PROBLEM STATEMENT – From the listing below, count the lines where the string "sulfide" occurs. Give the number, with no other words.

[DATASET RECORDS Boundary: Start]

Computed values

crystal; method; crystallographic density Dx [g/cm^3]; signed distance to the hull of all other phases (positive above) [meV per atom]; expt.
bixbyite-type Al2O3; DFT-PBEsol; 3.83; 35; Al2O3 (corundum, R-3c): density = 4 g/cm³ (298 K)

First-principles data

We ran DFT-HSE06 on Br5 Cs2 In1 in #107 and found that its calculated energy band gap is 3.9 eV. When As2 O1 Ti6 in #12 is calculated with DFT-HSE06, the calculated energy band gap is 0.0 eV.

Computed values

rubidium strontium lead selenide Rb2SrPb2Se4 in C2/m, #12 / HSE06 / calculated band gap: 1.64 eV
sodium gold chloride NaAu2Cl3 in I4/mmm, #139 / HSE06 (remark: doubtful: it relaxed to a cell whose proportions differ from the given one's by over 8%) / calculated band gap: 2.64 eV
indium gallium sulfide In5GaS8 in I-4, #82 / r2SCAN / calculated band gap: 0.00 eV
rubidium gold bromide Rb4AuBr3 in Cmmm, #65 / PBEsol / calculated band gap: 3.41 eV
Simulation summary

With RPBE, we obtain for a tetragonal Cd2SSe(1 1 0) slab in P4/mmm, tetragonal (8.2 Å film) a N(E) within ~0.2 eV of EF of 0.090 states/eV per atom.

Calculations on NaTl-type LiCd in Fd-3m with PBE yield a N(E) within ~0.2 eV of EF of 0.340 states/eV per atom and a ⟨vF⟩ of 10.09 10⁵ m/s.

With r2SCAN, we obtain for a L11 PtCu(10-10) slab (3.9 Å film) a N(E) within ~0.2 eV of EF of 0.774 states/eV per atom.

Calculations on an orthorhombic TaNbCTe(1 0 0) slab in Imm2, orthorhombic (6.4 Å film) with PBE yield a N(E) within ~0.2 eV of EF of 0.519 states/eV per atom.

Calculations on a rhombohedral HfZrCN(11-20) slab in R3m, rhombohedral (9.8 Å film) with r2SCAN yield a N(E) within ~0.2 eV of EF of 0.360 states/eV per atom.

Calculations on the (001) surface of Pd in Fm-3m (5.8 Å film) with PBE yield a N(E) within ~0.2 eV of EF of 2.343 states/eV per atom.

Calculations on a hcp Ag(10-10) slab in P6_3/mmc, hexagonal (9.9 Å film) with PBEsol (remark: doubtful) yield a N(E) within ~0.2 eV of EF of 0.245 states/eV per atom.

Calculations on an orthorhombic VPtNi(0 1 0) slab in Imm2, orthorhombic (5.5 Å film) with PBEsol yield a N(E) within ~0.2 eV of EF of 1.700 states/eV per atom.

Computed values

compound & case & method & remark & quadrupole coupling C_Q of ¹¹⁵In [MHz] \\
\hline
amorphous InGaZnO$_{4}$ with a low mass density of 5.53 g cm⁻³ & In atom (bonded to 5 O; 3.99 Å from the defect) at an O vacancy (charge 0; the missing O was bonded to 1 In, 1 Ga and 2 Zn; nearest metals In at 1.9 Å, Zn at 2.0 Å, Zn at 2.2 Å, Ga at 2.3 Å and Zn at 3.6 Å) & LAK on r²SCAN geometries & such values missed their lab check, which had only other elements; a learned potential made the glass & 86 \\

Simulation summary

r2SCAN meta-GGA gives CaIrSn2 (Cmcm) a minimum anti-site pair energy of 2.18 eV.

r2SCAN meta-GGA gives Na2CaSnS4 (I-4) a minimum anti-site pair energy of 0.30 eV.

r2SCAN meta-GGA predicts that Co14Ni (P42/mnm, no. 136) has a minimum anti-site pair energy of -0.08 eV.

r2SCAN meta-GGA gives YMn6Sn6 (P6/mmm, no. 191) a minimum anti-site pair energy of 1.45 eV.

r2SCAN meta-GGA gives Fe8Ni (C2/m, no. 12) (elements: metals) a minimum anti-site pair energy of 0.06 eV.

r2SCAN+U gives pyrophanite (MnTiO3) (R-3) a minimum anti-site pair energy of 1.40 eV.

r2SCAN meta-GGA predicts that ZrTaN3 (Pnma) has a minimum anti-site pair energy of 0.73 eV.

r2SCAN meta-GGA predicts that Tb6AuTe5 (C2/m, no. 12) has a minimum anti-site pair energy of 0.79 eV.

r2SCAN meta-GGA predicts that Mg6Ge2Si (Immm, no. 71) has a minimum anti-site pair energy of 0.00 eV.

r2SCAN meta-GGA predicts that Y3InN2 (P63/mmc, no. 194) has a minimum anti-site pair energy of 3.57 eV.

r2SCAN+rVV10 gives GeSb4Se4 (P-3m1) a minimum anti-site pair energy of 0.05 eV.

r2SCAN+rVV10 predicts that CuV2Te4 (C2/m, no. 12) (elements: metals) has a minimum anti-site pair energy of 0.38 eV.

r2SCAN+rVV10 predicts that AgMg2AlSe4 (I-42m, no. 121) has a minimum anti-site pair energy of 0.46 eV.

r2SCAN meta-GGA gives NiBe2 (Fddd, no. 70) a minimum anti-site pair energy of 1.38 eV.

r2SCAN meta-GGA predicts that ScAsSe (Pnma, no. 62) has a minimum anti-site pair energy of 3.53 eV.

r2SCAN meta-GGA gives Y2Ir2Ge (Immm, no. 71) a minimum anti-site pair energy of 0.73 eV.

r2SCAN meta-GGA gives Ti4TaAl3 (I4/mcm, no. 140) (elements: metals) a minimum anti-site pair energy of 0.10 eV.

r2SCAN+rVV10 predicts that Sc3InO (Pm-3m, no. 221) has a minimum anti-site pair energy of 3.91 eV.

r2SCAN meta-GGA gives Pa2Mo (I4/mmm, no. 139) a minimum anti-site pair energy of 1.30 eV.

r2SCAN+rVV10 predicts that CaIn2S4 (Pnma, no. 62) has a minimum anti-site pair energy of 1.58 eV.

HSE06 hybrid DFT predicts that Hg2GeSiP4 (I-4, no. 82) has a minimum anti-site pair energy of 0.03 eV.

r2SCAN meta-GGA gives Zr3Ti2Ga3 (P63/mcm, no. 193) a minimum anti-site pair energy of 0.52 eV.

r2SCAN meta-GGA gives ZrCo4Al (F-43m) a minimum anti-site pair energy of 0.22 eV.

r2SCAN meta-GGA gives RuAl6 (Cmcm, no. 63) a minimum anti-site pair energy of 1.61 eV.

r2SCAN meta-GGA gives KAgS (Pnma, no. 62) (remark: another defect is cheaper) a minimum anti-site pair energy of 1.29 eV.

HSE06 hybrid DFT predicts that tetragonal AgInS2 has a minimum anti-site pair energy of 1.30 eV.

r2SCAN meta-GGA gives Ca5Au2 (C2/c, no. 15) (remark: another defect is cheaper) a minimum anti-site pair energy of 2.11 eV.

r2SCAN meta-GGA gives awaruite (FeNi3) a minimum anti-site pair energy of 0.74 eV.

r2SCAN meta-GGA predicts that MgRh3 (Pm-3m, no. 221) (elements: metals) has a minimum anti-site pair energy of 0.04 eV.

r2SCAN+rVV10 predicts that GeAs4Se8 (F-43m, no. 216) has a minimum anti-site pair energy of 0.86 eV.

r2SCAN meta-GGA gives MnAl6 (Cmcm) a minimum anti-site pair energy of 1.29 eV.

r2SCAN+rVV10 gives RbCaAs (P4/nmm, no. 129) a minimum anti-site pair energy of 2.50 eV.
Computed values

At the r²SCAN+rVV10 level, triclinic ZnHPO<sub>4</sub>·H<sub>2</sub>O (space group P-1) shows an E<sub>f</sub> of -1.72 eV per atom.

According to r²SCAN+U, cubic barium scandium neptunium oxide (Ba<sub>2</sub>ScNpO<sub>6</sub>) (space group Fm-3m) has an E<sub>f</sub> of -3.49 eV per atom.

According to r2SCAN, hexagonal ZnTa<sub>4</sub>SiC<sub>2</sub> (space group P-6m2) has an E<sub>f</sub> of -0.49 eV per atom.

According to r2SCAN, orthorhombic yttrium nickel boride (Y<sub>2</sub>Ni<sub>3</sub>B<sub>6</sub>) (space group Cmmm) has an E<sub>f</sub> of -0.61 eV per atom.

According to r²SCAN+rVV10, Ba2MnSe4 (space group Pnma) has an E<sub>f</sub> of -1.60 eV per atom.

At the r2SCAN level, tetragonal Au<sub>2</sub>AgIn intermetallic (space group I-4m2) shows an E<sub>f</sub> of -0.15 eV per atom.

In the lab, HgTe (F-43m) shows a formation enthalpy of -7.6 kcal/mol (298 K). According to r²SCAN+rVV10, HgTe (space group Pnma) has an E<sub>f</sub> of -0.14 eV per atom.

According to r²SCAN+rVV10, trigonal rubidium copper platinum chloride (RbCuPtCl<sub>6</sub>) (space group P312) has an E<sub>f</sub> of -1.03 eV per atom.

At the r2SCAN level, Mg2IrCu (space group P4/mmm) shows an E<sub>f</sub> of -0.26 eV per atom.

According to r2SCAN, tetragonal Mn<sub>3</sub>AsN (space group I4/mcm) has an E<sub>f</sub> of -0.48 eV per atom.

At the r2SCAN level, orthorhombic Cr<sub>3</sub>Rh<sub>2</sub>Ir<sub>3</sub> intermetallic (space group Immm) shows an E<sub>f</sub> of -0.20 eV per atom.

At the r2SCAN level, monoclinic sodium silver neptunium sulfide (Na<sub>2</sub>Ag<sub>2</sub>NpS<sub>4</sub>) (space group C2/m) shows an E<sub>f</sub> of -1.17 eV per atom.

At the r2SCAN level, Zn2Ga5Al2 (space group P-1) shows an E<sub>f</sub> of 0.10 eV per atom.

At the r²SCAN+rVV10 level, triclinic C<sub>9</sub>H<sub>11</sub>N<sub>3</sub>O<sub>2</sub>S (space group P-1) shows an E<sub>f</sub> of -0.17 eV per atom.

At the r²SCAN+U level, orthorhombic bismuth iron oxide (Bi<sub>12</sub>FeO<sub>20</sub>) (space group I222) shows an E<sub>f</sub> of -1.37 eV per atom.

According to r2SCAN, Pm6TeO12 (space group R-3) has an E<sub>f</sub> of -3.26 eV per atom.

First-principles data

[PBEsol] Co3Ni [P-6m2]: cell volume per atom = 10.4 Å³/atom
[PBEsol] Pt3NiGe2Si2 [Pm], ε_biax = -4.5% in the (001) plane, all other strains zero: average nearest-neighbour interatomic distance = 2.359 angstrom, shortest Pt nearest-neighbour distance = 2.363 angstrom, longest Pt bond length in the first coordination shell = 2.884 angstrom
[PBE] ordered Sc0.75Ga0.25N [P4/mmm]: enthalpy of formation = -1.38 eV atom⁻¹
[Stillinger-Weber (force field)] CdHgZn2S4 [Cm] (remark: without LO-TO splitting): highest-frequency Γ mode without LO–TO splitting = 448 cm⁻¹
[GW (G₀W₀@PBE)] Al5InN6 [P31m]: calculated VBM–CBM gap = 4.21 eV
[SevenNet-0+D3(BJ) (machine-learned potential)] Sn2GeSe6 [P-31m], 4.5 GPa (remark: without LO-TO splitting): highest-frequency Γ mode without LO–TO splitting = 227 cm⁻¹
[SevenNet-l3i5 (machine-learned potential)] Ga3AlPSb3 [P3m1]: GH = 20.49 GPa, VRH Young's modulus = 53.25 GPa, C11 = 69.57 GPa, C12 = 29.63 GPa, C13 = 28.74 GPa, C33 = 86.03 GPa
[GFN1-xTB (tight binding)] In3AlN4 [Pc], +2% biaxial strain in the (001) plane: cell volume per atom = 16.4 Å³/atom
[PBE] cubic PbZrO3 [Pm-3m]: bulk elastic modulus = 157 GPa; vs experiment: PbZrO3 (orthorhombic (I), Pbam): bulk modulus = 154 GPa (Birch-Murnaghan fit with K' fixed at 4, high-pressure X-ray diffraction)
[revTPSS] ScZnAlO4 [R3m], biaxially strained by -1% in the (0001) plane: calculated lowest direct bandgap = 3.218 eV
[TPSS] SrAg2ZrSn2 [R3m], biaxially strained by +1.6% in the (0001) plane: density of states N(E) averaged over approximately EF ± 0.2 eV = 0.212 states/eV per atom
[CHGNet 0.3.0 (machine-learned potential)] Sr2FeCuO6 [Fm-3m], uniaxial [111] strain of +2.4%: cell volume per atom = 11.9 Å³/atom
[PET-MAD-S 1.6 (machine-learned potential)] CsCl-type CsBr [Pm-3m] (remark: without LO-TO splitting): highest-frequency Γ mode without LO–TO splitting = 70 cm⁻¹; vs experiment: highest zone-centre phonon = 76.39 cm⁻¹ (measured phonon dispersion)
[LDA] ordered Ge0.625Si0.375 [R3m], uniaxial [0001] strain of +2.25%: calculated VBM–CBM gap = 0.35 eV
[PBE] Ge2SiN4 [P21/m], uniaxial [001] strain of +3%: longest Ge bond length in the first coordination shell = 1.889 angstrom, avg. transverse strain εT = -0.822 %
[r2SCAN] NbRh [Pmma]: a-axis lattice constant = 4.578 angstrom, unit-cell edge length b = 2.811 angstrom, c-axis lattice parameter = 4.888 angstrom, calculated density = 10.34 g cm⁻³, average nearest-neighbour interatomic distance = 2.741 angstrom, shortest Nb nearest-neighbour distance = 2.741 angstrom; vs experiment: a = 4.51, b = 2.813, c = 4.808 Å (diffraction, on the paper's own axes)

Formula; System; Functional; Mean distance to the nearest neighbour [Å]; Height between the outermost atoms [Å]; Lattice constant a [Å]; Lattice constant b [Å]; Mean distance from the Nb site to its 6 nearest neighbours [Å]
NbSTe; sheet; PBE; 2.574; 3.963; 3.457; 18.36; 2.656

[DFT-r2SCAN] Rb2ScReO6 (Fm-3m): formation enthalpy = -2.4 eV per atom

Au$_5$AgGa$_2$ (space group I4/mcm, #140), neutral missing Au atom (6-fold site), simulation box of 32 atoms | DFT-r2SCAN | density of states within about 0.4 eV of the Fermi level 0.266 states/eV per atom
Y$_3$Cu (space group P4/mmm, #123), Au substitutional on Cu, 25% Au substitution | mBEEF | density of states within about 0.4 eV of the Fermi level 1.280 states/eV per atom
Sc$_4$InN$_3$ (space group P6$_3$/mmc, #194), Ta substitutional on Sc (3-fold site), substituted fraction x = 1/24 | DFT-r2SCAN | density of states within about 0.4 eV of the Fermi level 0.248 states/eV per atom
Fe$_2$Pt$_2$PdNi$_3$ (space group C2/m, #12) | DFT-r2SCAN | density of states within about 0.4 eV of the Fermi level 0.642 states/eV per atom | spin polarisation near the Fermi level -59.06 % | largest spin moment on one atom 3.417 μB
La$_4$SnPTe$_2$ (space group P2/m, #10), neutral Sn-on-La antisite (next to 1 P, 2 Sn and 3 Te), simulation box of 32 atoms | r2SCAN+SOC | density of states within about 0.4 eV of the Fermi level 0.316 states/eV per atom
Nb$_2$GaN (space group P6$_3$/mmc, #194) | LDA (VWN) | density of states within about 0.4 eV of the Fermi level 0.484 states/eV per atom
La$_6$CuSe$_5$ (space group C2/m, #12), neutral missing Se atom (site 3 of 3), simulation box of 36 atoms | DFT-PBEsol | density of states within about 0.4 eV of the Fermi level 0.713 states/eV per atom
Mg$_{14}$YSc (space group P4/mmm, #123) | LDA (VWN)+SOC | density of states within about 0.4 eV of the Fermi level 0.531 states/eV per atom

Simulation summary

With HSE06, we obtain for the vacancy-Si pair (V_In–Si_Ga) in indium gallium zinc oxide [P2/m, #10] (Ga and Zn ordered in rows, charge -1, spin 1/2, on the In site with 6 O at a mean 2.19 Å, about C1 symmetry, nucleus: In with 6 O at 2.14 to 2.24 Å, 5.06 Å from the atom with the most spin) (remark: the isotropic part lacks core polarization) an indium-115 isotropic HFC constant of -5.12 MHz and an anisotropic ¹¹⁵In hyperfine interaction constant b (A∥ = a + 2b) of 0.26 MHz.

[DATASET RECORDS Boundary: End]

ANSWER FOR THIS EXERCISE – 2